The fate of Kirkuk has loomed large in Turkish negotiations with Washington, and, needless to say, there's not much in the Turkish position for the Kurds to love. Their initial response to the suggestion of even a small Turkish buffer zone 15 miles inside Iraqi Kurdistan was to demand that Turkish troops there be placed under U.S. command — a demand rejected by Turkey, and which the U.S. has reportedly been forced by Ankara's resistance to drop. Kurdish leaders have warned that any Turkish troops in Iraqi Kurdistan would be regarded as invaders. In order to forestall the prospect for a clash between the Kurds and Turkey, the U.S. military may be inclined to seize and occupy the town early in the war. While averting a Kurd-Turk battle for the city, that would nonetheless leave the U.S. forced to adjudicate between the competing claims of two of its allies — a dilemma that may capture in microcosm the larger challenge of managing a post-Saddam Iraq.

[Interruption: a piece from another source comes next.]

228, 230, 230, 230, 232, 242, 242, 255, 255, 274, 279, 281, 298, 307, 312, 313, 314, 314, 316, 318, 321, 326, 327, 329, 331, 364, 364, 365, 368, 394, 412, 442, 449, 453, 457, 474, 478, 480, 487, 490, 494, 496, 497, 498, 500, 516, 520, 525, 528, 537, 541, 549, 559, 562, 563, 565, 565, 584, 589, 590, 591, 610, 616, 616, 619, 620, 623, 626, 631, 641, 643, 669, 678, 702, 703, 722, 729, 750, 757, 757, 761, 762, 767, 843, 844, 871, 874, 892, 906, 997, 1000, 1000, 1003, 1049, 1050, 1054, 1054, 1091, 1097, 1104, 1104, 1104, 1109, 1109, 1120, 1125, 1127, 1130, 1131, 1173, 1191, 1192, 1200, 1654, 1655, 1656, 1657, 1697, 1701, 1702, 1703, 3377, 3379, 3389, 3392, 3495, 3498, 3498, 3502, 3544, 3549, 3550, 3554, 3729, 3729, 3733, 3734], "q = (0, 1/2, 1/2)": [28, 28, 40, 40, 49, 49, 63, 63, 71, 71, 76, 76, 82, 82, 86, 86, 87, 87, 92, 92, 96, 96, 104, 104, 108, 108, 113, 113, 113, 113, 124, 124, 125, 125, 130, 130, 140, 140, 145, 145, 152, 152, 155, 155, 161, 161, 164, 164, 166, 166, 176, 176, 181, 181, 185, 185, 188, 188, 188, 188, 211, 211, 212, 212, 221, 221, 223, 223, 227, 227, 232, 232, 250, 250, 255, 255, 281, 281, 291, 291, 307, 307, 311, 311, 316, 316, 317, 317, 330, 330, 331, 331, 364, 364, 371, 371, 405, 405, 449, 449, 456, 456, 483, 483, 485, 485, 490, 490, 496, 496, 501, 501, 517, 517, 522, 522, 540, 540, 541, 541, 558, 558, 567, 567, 582, 582, 590, 590, 608, 608, 609, 609, 625, 625, 627, 627, 641, 641, 666, 666, 706, 706, 727, 727, 753, 753, 765, 765, 773, 773, 842, 842, 864, 864, 868, 868, 1000, 1000, 1000, 1000, 1051, 1051, 1053, 1053, 1098, 1098, 1103, 1103, 1112, 1112, 1114, 1114, 1122, 1122, 1124, 1124, 1191, 1191, 1218, 1218, 1653, 1653, 1659, 1659, 1700, 1700, 1701, 1701, 3379, 3379, 3392, 3392, 3499, 3499, 3501, 3501, 3549, 3549, 3551, 3551, 3730, 3730, 3733, 3733], "q = (1/2, 1/2, 0)": [31, 31, 44, 44, 56, 56, 56, 56, 73, 73, 76, 76, 80, 80, 87, 87, 90, 90, 94, 94, 100, 100, 105, 105, 108, 108, 117, 117, 121, 121, 124, 124, 126, 126, 131, 131, 138, 138, 142, 142, 145, 145, 152, 152, 156, 156, 162, 162, 169, 169, 174, 174, 176, 176, 184, 184, 189, 189, 195, 195, 201, 201, 212, 212, 220, 220, 222, 222, 231, 231, 233, 233, 242, 242, 254, 254, 276, 276, 293, 293, 310, 310, 312, 312, 314, 314, 319, 319, 327, 327, 330, 330, 360, 360, 368, 368, 403, 403, 448, 448, 455, 455, 472, 472, 486, 486, 493, 493, 496, 496, 500, 500, 516, 516, 527, 527, 538, 538, 552, 552, 561, 561, 565, 565, 586, 586, 594, 594, 611, 611, 616, 616, 622, 622, 629, 629, 642, 642, 670, 670, 708, 708, 726, 726, 753, 753, 758, 758, 765, 765, 843, 843, 874, 874, 890, 890, 999, 999, 1001, 1001, 1052, 1052, 1054, 1054, 1094, 1094, 1102, 1102, 1109, 1109, 1119, 1119, 1124, 1124, 1132, 1132, 1182, 1182, 1196, 1196, 1655, 1655, 1656, 1656, 1700, 1700, 1702, 1702, 3377, 3377, 3391, 3391, 3497, 3497, 3500, 3500, 3549, 3549, 3550, 3550, 3729, 3729, 3734, 3734], "q = (1/2, 1/2, 1/2)": [33, 33, 54, 54, 65, 65, 66, 66, 69, 69, 73, 73, 76, 76, 81, 81, 87, 87, 93, 93, 102, 102, 104, 104, 109, 109, 115, 115, 116, 116, 123, 123, 125, 125, 134, 134, 141, 141, 144, 144, 148, 148, 150, 150, 160, 160, 165, 165, 168, 168, 173, 173, 180, 180, 180, 180, 187, 187, 193, 193, 208, 208, 212, 212, 217, 217, 225, 225, 228, 228, 229, 229, 245, 245, 253, 253, 279, 279, 291, 291, 307, 307, 311, 311, 318, 318, 319, 319, 325, 325, 332, 332, 359, 359, 369, 369, 402, 402, 451, 451, 452, 452, 474, 474, 486, 486, 491, 491, 498, 498, 498, 498, 516, 516, 523, 523, 548, 548, 549, 549, 561, 561, 563, 563, 586, 586, 593, 593, 613, 613, 614, 614, 624, 624, 628, 628, 643, 643, 671, 671, 706, 706, 725, 725, 753, 753, 755, 755, 767, 767, 843, 843, 879, 879, 881, 881, 1000, 1000, 1000, 1000, 1052, 1052, 1052, 1052, 1097, 1097, 1104, 1104, 1116, 1116, 1117, 1117, 1120, 1120, 1131, 1131, 1185, 1185, 1193, 1193, 1655, 1655, 1656, 1656, 1701, 1701, 1702, 1702, 3378, 3378, 3391, 3391, 3499, 3499, 3499, 3499, 3549, 3549, 3550, 3550, 3729, 3729, 3734, 3734], "q = (0, 0, 1/2)": [34, 34, 39, 39, 50, 50, 55, 55, 71, 71, 76, 76, 82, 82, 83, 83, 89, 89, 89, 89, 95, 95, 102, 102, 108, 108, 111, 111, 116, 116, 122, 122, 129, 129, 139, 139, 141, 141, 149, 149, 149, 149, 153, 153, 158, 158, 164, 164, 168, 168, 176, 176, 180, 180, 182, 182, 184, 184, 197, 197, 208, 208, 212, 212, 220, 220, 223, 223, 227, 227, 230, 230, 247, 247, 268, 268, 277, 277, 286, 286, 308, 308, 310, 310, 315, 315, 320, 320, 325, 325, 334, 334, 359, 359, 372, 372, 402, 402, 450, 450, 455, 455, 482, 482, 485, 485, 493, 493, 494, 494, 500, 500, 516, 516, 524, 524, 539, 539, 542, 542, 559, 559, 570, 570, 582, 582, 585, 585, 608, 608, 611, 611, 624, 624, 627, 627, 641, 641, 669, 669, 704, 704, 730, 730, 753, 753, 758, 758, 775, 775, 842, 842, 863, 863, 869, 869, 1000, 1000, 1000, 1000, 1050, 1050, 1055, 1055, 1100, 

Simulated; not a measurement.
{"formula": "RbAgSe4", "space_group": "P2_12_12_1", "property": "point defect", "of": {"defect": "F on Se's site", "site": ["Se", "4a", 0.1917, 0.8617, 0.1034]}, "method": {"name": "r²SCAN+rVV10 supercell at one k-point, searched from several starting structures in PBEsol, corrected for its size, and set against HSE06's band edges", "program": "VASP 6.6.1, with our DFT code for the band edges and the permittivity, and pydefect 0.10.1 for the correction"}, "notes": ["Charges from +1 to −3 were calculated, in a supercell of 48 atoms whose images lie 10.6 Å apart. There, at one mean-value k-point, away from Γ, VASP relaxed 21 defect structures with PBEsol, and then, with r²SCAN+rVV10, the best at each charge that the defect held. A relaxation stops, often at its first step in the second functional, once it is predicted to gain under 4 meV more in the first or 8 meV in the second, and that gain is counted. One that runs out of steps may have up to 50 meV left. The size correction (after Kumagai and Oba) uses a static permittivity of 8.6 to 9.8 by axis. Of three sites it is on the one that is lowest at a charge of +1, by 0.35 and 0.43 eV in PBEsol. Its other charges were started only there, and on another site its levels may differ. Of the four sites that Se has, only three were calculated.", "F₂ is taken as no richer than at 1000 K and 1 bar, and all else is at 0 K.", "Only the nearest neighbours are listed, so longer bonds may be left out.", "The remaining notes are on the crystal's structure and ground state.", "r²SCAN+rVV10 puts Cu's and Ag's filled d levels too high, so such a compound's gap is typically 0.6 to 1.1 eV too narrow, and can close."], "caution": "Some of these results are doubtful; see the notes after them.", "structure": {"cell": {"a": 5.765, "b": 8.852, "c": 13.274}, "sites": [["Rb", "4a", 0.1654, 0.055, 0.3388], ["Ag", "4a", 0.0353, 0.1349, 0.0661], ["Se", "4a", 0.0873, 0.5799, 0.9227], ["Se", "4a", 0.1301, 0.6825, 0.6153], ["Se", "4a", 0.135, 0.3626, 0.8168], ["Se", "4a", 0.1917, 0.8617, 0.1034]], "relaxed_in": "r²SCAN+rVV10", "starting_structure": "a measured one from the Crystallography Open Database"}, "values": {"host_band_gap_eV": 1.95, "stable_charges": [1, 0, -1], "further_charges_may_be_stable": true, "transition_levels": [{"charges": "+1/0", "above_valence_band_eV": 0.38, "below_conduction_band_eV": 1.57}, {"charges": "0/-1", "above_valence_band_eV": 0.9, "below_conduction_band_eV": 1.05}], "formation_energy_with_fermi_level_at_valence_band_top_eV": {"+1": 1.43, "0": 1.8, "-1": 2.7}, "formation_energy_with_fermi_level_in_mid_gap_eV": 1.73, "growth_for_these_energies": {"favours_the_defect": "most", "chemical_potentials_from_elements_at_0_K_eV": {"F": -3.43, "Se": -0.03}, "in_equilibrium_with": ["solid AgSe₂ (structure by analogy)", "solid Rb₂Se₅ from the Materials Project", "solid RbAg₃Se₂ from the Materials Project", "solid RbF from the Materials Project"]}, "unpaired_electrons": {"+1": 0, "0": 1, "-1": 0}, "capture_of_a_carrier": {"charge_before": 0, "captures": "electron", "zero_phonon_line_eV": 1.05, "relaxation_energy_eV": 0.37, "mean_phonon_energy_meV": 9, "huang_rhys_factor": null, "classical_barrier_to_nonradiative_capture_eV": 0.31, "emission_peak_if_radiative_eV": 0.68, "emission_width_at_300_K_eV": 0.33}}, "ground_state": {"method": "r²SCAN+rVV10", "program": "our DFT code", "energy_above_hull_meV_per_atom": 0, "magnetic_order": "none"}, "notes_on_the_results": {"notes": ["Aligned by the mean electrostatic potential, HSE06's valence-band top lies 0.32 eV below r²SCAN+rVV10's, and its conduction-band bottom 0.27 eV above r²SCAN+rVV10's, whose gap is 1.35 eV with the supercell's settings. Unless it is said below, a deep level stays put while those edges move, so its depth changes by that edge's shift.", "At a charge of +1, it has 1 Se at 1.95 Å, where Se had 1 Se at 2.36 Å and 1 Ag at 2.63 Å (of which 1 Ag is now 3.70 Å away), and lies 1.1 Å off the site. At a charge of 0, with one unpaired electron and 62% of the atoms' spin on two Se and one Ag, it has 1 Ag at 2.36 Å, 1 Se at 2.76 Å and 1 Rb at 2.87 Å, where Se had 1 Se at 2.36 Å and 1 Ag at 2.63 Å (of which 1 Se is now 3.28 Å away), and lies 0.8 Å off the site, and one Rb atom has moved 0.8 Å towards the defect's site. At a charge of −1, it has 1 Ag at 2.37 Å, 2 Se at 2.69 to 2.79 Å and 1 Rb at 2.78 Å, where Se had 1 Se at 2.36 Å and 1 Ag at 2.63 Å (of which 1 Se is now 3.12 Å away), and lies 1.6 Å off the site, and one Se atom has moved 1.0 Å towards the defect's site. At a charge of −3, it has 1 Se at 2.38 Å and 2 Rb at 2.64 to 2.68 Å, where Se had 1 Se at 2.36 Å and 1 Ag at 2.63 Å (of which 1 Ag is now 4.61 Å away and 1 Se is now 3.72 Å away), and lies 1.6 Å off the site, and one Ag atom has moved 1.0 Å away from the defect's site.", "At a charge of 0 the defect can capture an electron from the conduction-band bottom, which frees 1.05 eV. The atoms then move, by 18.8 amu^½ Å in mass-weighted distance, and give 0.37 eV to phonons, so the emission peaks at 0.68 eV. Of that relaxation, 0.05 eV is the correction for the cell's size, mostly for the ions' polarisation beyond it. The motion and its forces are only those within the cell. By the forces that set off that motion, the phonons' mean energy is 9 meV, and so the Huang–Rhys factor is 40. That makes the band 0.14 eV wide at half its height in the cold, and 0.33 eV at 300 K. The two states' parabolas cross 0.31 eV up, which is the classical barrier to capture without light. Any error in HSE06's gap passes into these energies. Stiff modes rule the phonons' mean energy, and far softer ones the atoms' motion, so that Huang–Rhys factor can't be trusted. The electron is taken from its band's edge, though by this method it first traps itself in this crystal, by 0.23 eV, which would lower the zero-phonon line by as much. In our tests in GaN, this method's emission peaks were 0.15 to 0.9 eV too low.", "At a charge of −3 at least one starting structure didn't settle, or rearranged the whole cell, and is left out.", "At a charge of −3, but for the move of the conduction-band bottom to HSE06's, electrons are bound hardly more deeply than in the perfect crystal, if at all, and may lie on the host. So that charge isn't counted. Whether a charge more negative than −1 is stable isn't known, since that turns on an energy that this method can't give.", "These numbers aren't settled, and are only for information. With the Fermi level at the valence-band top, the formation energy came out at 4.55 eV at a charge of −2 and 6.31 eV at −3. Counted from the valence-band top, the runs put the level (−1/−3) at 1.80 eV."], "on_the_method": {"known_error": "Twenty donors' levels were 0.15 eV from measured ones on average, but the seven deeper than 0.1 eV were 0.4 off and the worst 1.4; formation energies were 0.5 eV off for Schottky and Frenkel pairs, nearly all in halides, and a like calculation of neutral oxygen vacancies was 0.8 eV off."}}, "run_times": {"this_property": ["Our DFT code, r²SCAN single point (24 atoms, 16 k-points): 30 s on 4 vCPUs (AMD EPYC).", "Our DFT code, r²SCAN single point (24 atoms, 60 k-points): 22 s on 16 vCPUs (AMD EPYC).", "Our DFT code, r²SCAN single point with band energies, 2 runs (24 atoms, 16 k-points): 21 s (bands at 21 k-points) and 38 s (bands at 43 k-points) on 16 vCPUs (AMD EPYC).", "Our DFT code, r²SCAN single point with band energies, 2 runs (24 atoms): 36 s (16 k-points, bands at 6 k-points) and 49 s (32 k-points, bands at 4 k-points) on 4 vCPUs (AMD EPYC).", "Our DFT code, HSE06 single point with band energies (24 atoms, 16 k-points, bands at 3 k-points): 4.8 min on 32 vCPUs (AMD EPYC).", "Our DFT code, r²SCAN DFPT Γ-point phonons, permittivity and Born charges with their ground state (24 atoms, 36 k-points, further k-points of its own for the field's response): 6.9 min on 16 vCPUs (AMD EPYC).", "pydefect, finite-size charge corrections, 24 runs: 2 to 3 s each on 4 vCPUs, summing to 53 s.", "Its runs, timed or not, include those on the perfect crystal, and any on an element, but not those behind its hull of competing phases."]}}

The recent Afghanistan campaign offered an unhappy precedent of Washington managing the competing claims of rival allies. Mindful of the concerns of Pakistan, the Bush administration had implored the Northern Alliance (traditionally backed by Pakistan's enemies) to stay out of the Afghan capital, Kabul, after the Taliban fled. But in the heat of battle, there was no way of stopping the key U.S. proxy force from pursuing its own agenda against Washington's wishes, helping set the stage for the current unstable equilibrium in post-Taliban Afghanistan. Now, the Kurdish "peshmerga" appear to have copied the Northern Alliance strategy.

Unlike the 1991 Gulf War whose objective had been to simply restore the Kuwaiti monarchy, an invasion of Iraq to oust Saddam requires that the U.S. actively remakes the Iraqi state. Saddam's regime has brutally suppressed a potentially fearsome array of regional, political and ethnic tensions, many of which can be used to help bring it down. But the nightmare facing any occupying power is how easily it can find itself satisfying no one and making enemies of erstwhile allies. The evolving situation in northern Iraq right now is a reminder that winning the peace in Iraq will almost inevitably be harder than winning the war.